:: Passage to read ::
SR Labels and vertex matches are given equal importance

* Problem is even if the vertices didn't match, the SRL labels would cause them to have a high similarity.
* Consider "boy - said" and "chocolate - melted" - these edges have NOMATCH for vertices, but both edges have the same label "SBJ" and would get an EXACT match, 
* resulting in an avg of 3! This cant be right!
* We therefore use the labels to only decrease the match value found from vertices, i.e., if the labels were different.
* Match value will be left as is, if the labels were the same.

# File 'lib/automated_metareview/degree_of_relevance.rb', line 547

def compare_labels(edge1, edge2)
  result = EQUAL
  if(!edge1.label.nil? and !edge2.label .nil?)
    if(edge1.label.downcase == edge2.label.downcase)
      result = EQUAL #divide by 1
    else
      result = DISTINCT #divide by 2
    end
  elsif((!edge1.label.nil? and !edge2.label.nil?) or (edge1.label.nil? and !edge2.label.nil? )) #if only one of the labels was null
      result = DISTINCT
  elsif(edge1.label.nil? and edge2.label.nil?) #if both labels were null!
      result = EQUAL
  end  
  return result
end

#compare_SVO_diff_syntax(rev, subm, num_rev_edg, num_sub_edg) ⇒ Object

——————————————#——————————————

# File 'lib/automated_metareview/degree_of_relevance.rb', line 472

def compare_SVO_diff_syntax(rev, subm, num_rev_edg, num_sub_edg)
  # puts("***********Inside compare SVO edges with syntax difference numRevEdg:: #{num_rev_edg} numSubEdg:: #{num_sub_edg}")
  best_SVO_OVS_edges_match = Array.new(num_rev_edg){ Array.new}
  cum_double_edge_match = 0.0
  count = 0
  max = 0.0
  flag = 0
  wnet = WordnetBasedSimilarity.new  
  for i in (0..num_rev_edg - 1) 
    if(!rev[i].nil? and !rev[i+1].nil? and rev[i].in_vertex.node_id != -1 and rev[i].out_vertex.node_id != -1 and 
      rev[i+1].out_vertex.node_id != -1 and rev[i].out_vertex == rev[i+1].in_vertex)

:: Parts of the exercise ::
[1] List all the variables that are assigned a value in compare_SVO_diff_syntax before the line beginning "for i in", as shown in the text on comparing edge labels above.
[2] According to the text on comparing edge labels, which label do the edges "boy - said" and "chocolate - melted" share?

:: Available data ::
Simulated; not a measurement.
{"step": "RuF* → Ru* + F*", "covered_by": "Si*, 16 in the cell, or 15.7 a nm²", "face": "Ru(0001)", "about": "Part of a network of reactions for the thermal atomic layer deposition of Ru on itself. The slab was cut from the crystal at rev-vdW-DF2's lattice (a = 2.711, c = 4.276 Å), and is 6.4 Å thick, with its lowest 50% of atoms held. In rev-vdW-DF2's tests of this slab with Cl, CO and an adatom, a finer k-mesh than the energies' moved an energy of adsorption by up to 0.01 eV (0.5%), a wider cell (where the site was the same) by 0.01 eV (0.6%), and more held layers by 0.07 eV (3.3%), where the percentages are of those energies' mean size.", "method": "Plane-wave PAW DFT in our DFT code. rev-vdW-DF2 made the structures and vibrations, from starts that learned potentials proposed, and r²SCAN+rVV10, optB88-vdW and RPBE are single points on those structures. optB88-vdW is close kin to rev-vdW-DF2, so their agreement shows little. RPBE has no dispersion, so it binds large fragments too weakly, to the slab and to each other. A star marks what is adsorbed. Energies are electronic, with no zero-point energy unless they say so. PET-MAD ran with D3 dispersion. The slab is Ru64, with its lowest 32 atoms held, in a cell of 1.02 nm² by 22.5 Å, with a dipole correction. Its k-mesh is 2×2 shifted for structures and 3×3 shifted for energies, which are extrapolated from a Gaussian smearing of 0.2 eV. Each energy had a search for lower electronic states. rev-vdW-DF2's also tested for a magnet, and the other methods have spin only where it found one. In a bond or a structure the slab's atoms are marked (s) and the layer's (l), and z is from the slab's highest atom under the layer alone. Atoms count as bonded within 1.22 times the sum of their covalent radii plus 0.1 Å, and hollows of different stacking aren't told apart. The layer serves as the surface. Its atoms stay near their places in the lowest arrangement found in which all touch the slab, and none of the slab's moves by over about 1.8 Å. Each energy is taken against that layer alone. Whatever the equation names is added to the whole layer. Whether such a layer would form, or last at a process's temperature, isn't tested here. Each reactant and product is at its lowest found, in a cell of its own with the whole layer.", "the_layer_alone_in_rev-vdW-DF2": {"copies_by_their_bonds": {"Si to 3 Ru": 16}, "contacts_of_bonding_length_between_copies": {"Si–Si": 48}}, "search": "The learned potential PET-MAD began 18 scans and 40 guesses with the bonds half made, and refined the lowest. DFT tried 1 of its lowest paths, and a lower one may exist. Moves between sites are taken to be faster than the step.", "known_errors": ["Against 15 barriers of small molecules on Ru, Rh, Ir and NiAl, derived from measurements (three are those of functionals that match molecular beams, one of them RPBE), the mean absolute error was 0.41 eV (46% of the mean size) in rev-vdW-DF2, 0.50 (55%) in r²SCAN+rVV10, 0.35 (39%) in optB88-vdW and 0.16 (18%) in RPBE. On average rev-vdW-DF2 put the 7 from the gas 0.56 eV (77%) too low, the 5 splittings on the surface 0.29 eV (31%) too low and the 3 recombinations 0.28 eV (22%) too high. In rev-vdW-DF2, 29 differences between them of over 0.2 eV (0.87 on average) were 58% off, and 86% had the right sign. So rev-vdW-DF2 missed our pass mark (0.2 eV and 25%, with differences under 50% off and 85% right in sign). RPBE met it. Trends between faces are barely tested. No measured case had a halogen, a precursor or a large ligand, or was on Mo or a silicide.", "In all 26 whole reactions that were checked against tabulated enthalpies (of metal halides, carbonyls and RuO₄), all four methods put the way from the gaseous precursor to the film too far uphill, by a mean 1.6 to 1.9 eV a molecule (47% to 57% of the mean size). Their spread doesn't show this error, and how it's shared among the steps is unknown.", "That check is of clean faces. Among spectators only two values were checked, water's binding among O on Ru and CO's barrier to burning among O on Rh (with 0.44 of a layer, against the measured 0.5), and the mean absolute error was 0.18 eV (20% of the mean size) in rev-vdW-DF2, 0.33 (37%) in r²SCAN+rVV10, 0.18 (21%) in optB88-vdW and 0.27 (30%) in RPBE. These are too few for a pass.", "A lower arrangement may exist. For 28 of 280 early fragments on covered faces, a saddle's descent lay over 0.07 eV below the search's state: for two large precursors by about 1 eV, or a third of their binding, and otherwise by up to 0.4 eV.", "Of 161 random states and tops on covered faces, a search twice as long from another seed found one lower by over 0.1 eV for 29 (18%), by 1.12 eV at most, and only a higher one for 25. It found one for 1 of the 2 that had none.", "In 14 random cases with no spin in the narrower cells, VASP's r²SCAN+rVV10 gave the saddles' heights over their two ends within 0.008 eV of this program's on average (1.0% of their mean size), and 0.04 eV at worst."], "outcome": "The top is a saddle that was converged on DFT's forces, with a negative curvature along its mode. DFT relaxations from its two sides gave the structures before and after it. The Ru–F distance is already 2.67 Å in the minimum before this saddle, which is past what counts as a bond. ", "top_above_the_reactants_eV": {"covered": {"rev-vdW-DF2": 0.56, "r²SCAN+rVV10": 0.52, "optB88-vdW": 0.49, "RPBE": 0.64, "range": "0.15 eV, 27% of their mean size (0.07 eV without RPBE)"}, "clean": {"rev-vdW-DF2": 1.11, "r²SCAN+rVV10": 1.07, "optB88-vdW": 1.09, "RPBE": 1.28}}, "top_above_the_products_eV": {"covered": {"rev-vdW-DF2": 0.61, "r²SCAN+rVV10": 0.76, "optB88-vdW": 0.56, "RPBE": 0.56, "range": "0.20 eV, 32% of their mean size (0.20 eV without RPBE)"}, "clean": {"rev-vdW-DF2": 0.41, "r²SCAN+rVV10": 0.42, "optB88-vdW": 0.4, "RPBE": 0.37}}, "reaction_energy_eV": {"covered": {"rev-vdW-DF2": -0.04, "r²SCAN+rVV10": -0.25, "optB88-vdW": -0.07, "RPBE": 0.09, "range": "0.34 eV, 302% of their mean size (0.21 eV without RPBE)", "signs": "differ"}, "clean": {"rev-vdW-DF2": 0.7, "r²SCAN+rVV10": 0.65, "optB88-vdW": 0.68, "RPBE": 0.92}}, "rise_of_the_top_from_the_clean_face_eV": {"rev-vdW-DF2": -1.41, "r²SCAN+rVV10": -1.85, "optB88-vdW": -1.41, "RPBE": -1.58, "range": "0.44 eV, 28% of their mean size (0.44 eV without RPBE)", "signs": "agree"}, "rates": {"about": "By transition-state theory, at kT/h over the highest in free energy of the top and the two sides, with no tunnelling, diffusion or count of equivalent paths. Where two fragments meet, a constant is per site, and is to be multiplied by both coverages. The adsorbate's atoms vibrate harmonically on a rigid slab, with imaginary modes and those under 50 cm⁻¹ raised to that, which understates the entropy of what is loosely bound. They leave out the layer's own vibrations and the entropy of its arrangements.", "°C": [200, 300, 400], "forward": {"rev-vdW-DF2_zero_point_change_to_the_top_eV": -0.01, "rev-vdW-DF2_prefactor_over_the_top_at_300_°C_per_s": "1.4e+12", "log10_rate_constant_per_s": {"rev-vdW-DF2": [6.2, 7.2, 8.0], "r²SCAN+rVV10": [6.7, 7.7, 8.3], "optB88-vdW": [6.9, 7.9, 8.5], "RPBE": [5.3, 6.5, 7.4], "range": [1.6, 1.4, 1.1], "range_without_RPBE": [0.7, 0.7, 0.5]}}, "backward": {"rev-vdW-DF2_zero_point_change_to_the_top_eV": -0.01, "rev-vdW-DF2_prefactor_over_the_top_at_300_°C_per_s": "4.1e+12", "log10_rate_constant_per_s": {"rev-vdW-DF2": [6.3, 7.4, 8.2], "r²SCAN+rVV10": [4.6, 6.0, 7.0], "optB88-vdW": [6.7, 7.8, 8.5], "RPBE": [6.8, 7.8, 8.5], "range": [2.2, 1.8, 1.5], "range_without_RPBE": [2.1, 1.8, 1.5]}}}, "in_rev-vdW-DF2": {"apart": {"RuF*": "Ru to 3 Si", "Ru*": "Ru to 3 Si", "F*": "F to 1 Si"}, "along_the_path": {"before": {"eV_against_the_top_on_the_structures_mesh": -0.03, "parting_Ru1–F2_Å": 2.67, "bonded": "Ru to 4 Si; F to 1 Si"}, "top": {"eV_against_the_top_on_the_structures_mesh": 0.0, "parting_Ru1–F2_Å": 2.72, "bonded": "Ru to 4 Si; F to 1 Si"}, "after": {"eV_against_the_top_on_the_structures_mesh": -0.14, "parting_Ru1–F2_Å": 3.08, "bonded": "Ru to 3 Si; F to 1 Si"}}, "at_the_top": {"bonds_to_the_slab_Å": {"Ru1–Si(l)": [2.24, 2.24, 2.35, 2.79], "F2–Si(l)": [1.66]}, "bader_charge_e": -1.76, "bader_charges_e": {"Ru1": -0.88, "F2": -0.88}, "work_function_eV": {"the_layer_alone": 5.33, "with_it": 4.88}, "wavenumbers_cm-1": "80 151 168 176 232 551", "structure_Å": "Ru1 0.00 0.00 3.44; F2 0.00 -2.71 3.57; Si(l) -1.61 -0.19 1.89; Si(l) -0.02 -2.36 1.95; Si(l) 1.64 -0.16 1.91; Si(l) 0.00 1.84 1.97"}}, "doubts": ["Some of these results are doubtful; see the notes after them."], "notes_on_the_results": {"doubts": ["In rev-vdW-DF2 the minimum before the top lies 0.52 eV above the reactant's state. It may be a pose that the step has to pass through, the cost of making room in this small cell, or a sign that a lower path was missed.", "On a rigid slab the saddle has no imaginary mode, so its lowest one is left out of the rates.", "The layer itself may not last. In rev-vdW-DF2 a structure of it in which a copy rose out of contact with the slab lay 0.62 eV lower, and was set aside."]}, "run_times": ["a search for a fragment's layers with the learned potential PET-MAD (86 atoms): 1,168 s on 16 vCPUs (AMD EPYC).", "anneals by molecular dynamics, and relaxations with a learned potential, and not DFT (80 atoms): 99 s on one shared H100.", "relaxations with a learned potential, and not DFT (80 atoms): 1 s on one shared H100.", "rev-vdW-DF2 relaxation of a slab in our DFT code, 5 runs (80 atoms): 40 to 70 s each on 16 vCPUs (AMD EPYC).", "rev-vdW-DF2 single point on a slab in our DFT code, with a search for lower electronic states, 3 runs (80 to 82 atoms): 19 to 470 s each on 16 vCPUs (AMD EPYC, Intel Xeon).", "a search for a fragment's poses with the learned potential PET-MAD (82 atoms): 133 s on 16 vCPUs (AMD EPYC).", "a search for a step's saddles with the learned potential PET-MAD (82 atoms): 922 s on 16 vCPUs (AMD EPYC).", "rev-vdW-DF2 search for a saddle and its ends in our DFT code, with the learned potential PET-MAD choosing the steps, 2 runs (82 atoms): 241 to 348 s each on 16 vCPUs (AMD EPYC).", "r²SCAN+rVV10 single point on a slab in our DFT code, with a search for lower electronic states, 2 runs (80 to 82 atoms): 103 to 209 s each on 16 vCPUs (AMD EPYC).", "optB88-vdW single point on a slab in our DFT code, with a search for lower electronic states, 2 runs (80 to 82 atoms): 30 to 89 s each on 16 vCPUs (AMD EPYC, Intel Xeon).", "RPBE single point on a slab in our DFT code, with a search for lower electronic states, 2 runs (80 to 82 atoms): 25 to 94 s each on 16 vCPUs (AMD EPYC, Intel Xeon).", "rev-vdW-DF2 force constants of an adsorbate by finite differences in our DFT code (82 atoms): 362 s on 16 vCPUs (Intel Xeon)."]}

:: Results by task ::
[1] The variables are best_SVO_OVS_edges_match, cum_double_edge_match, count, max, flag and wnet.

[2] Both edges have the label "SBJ".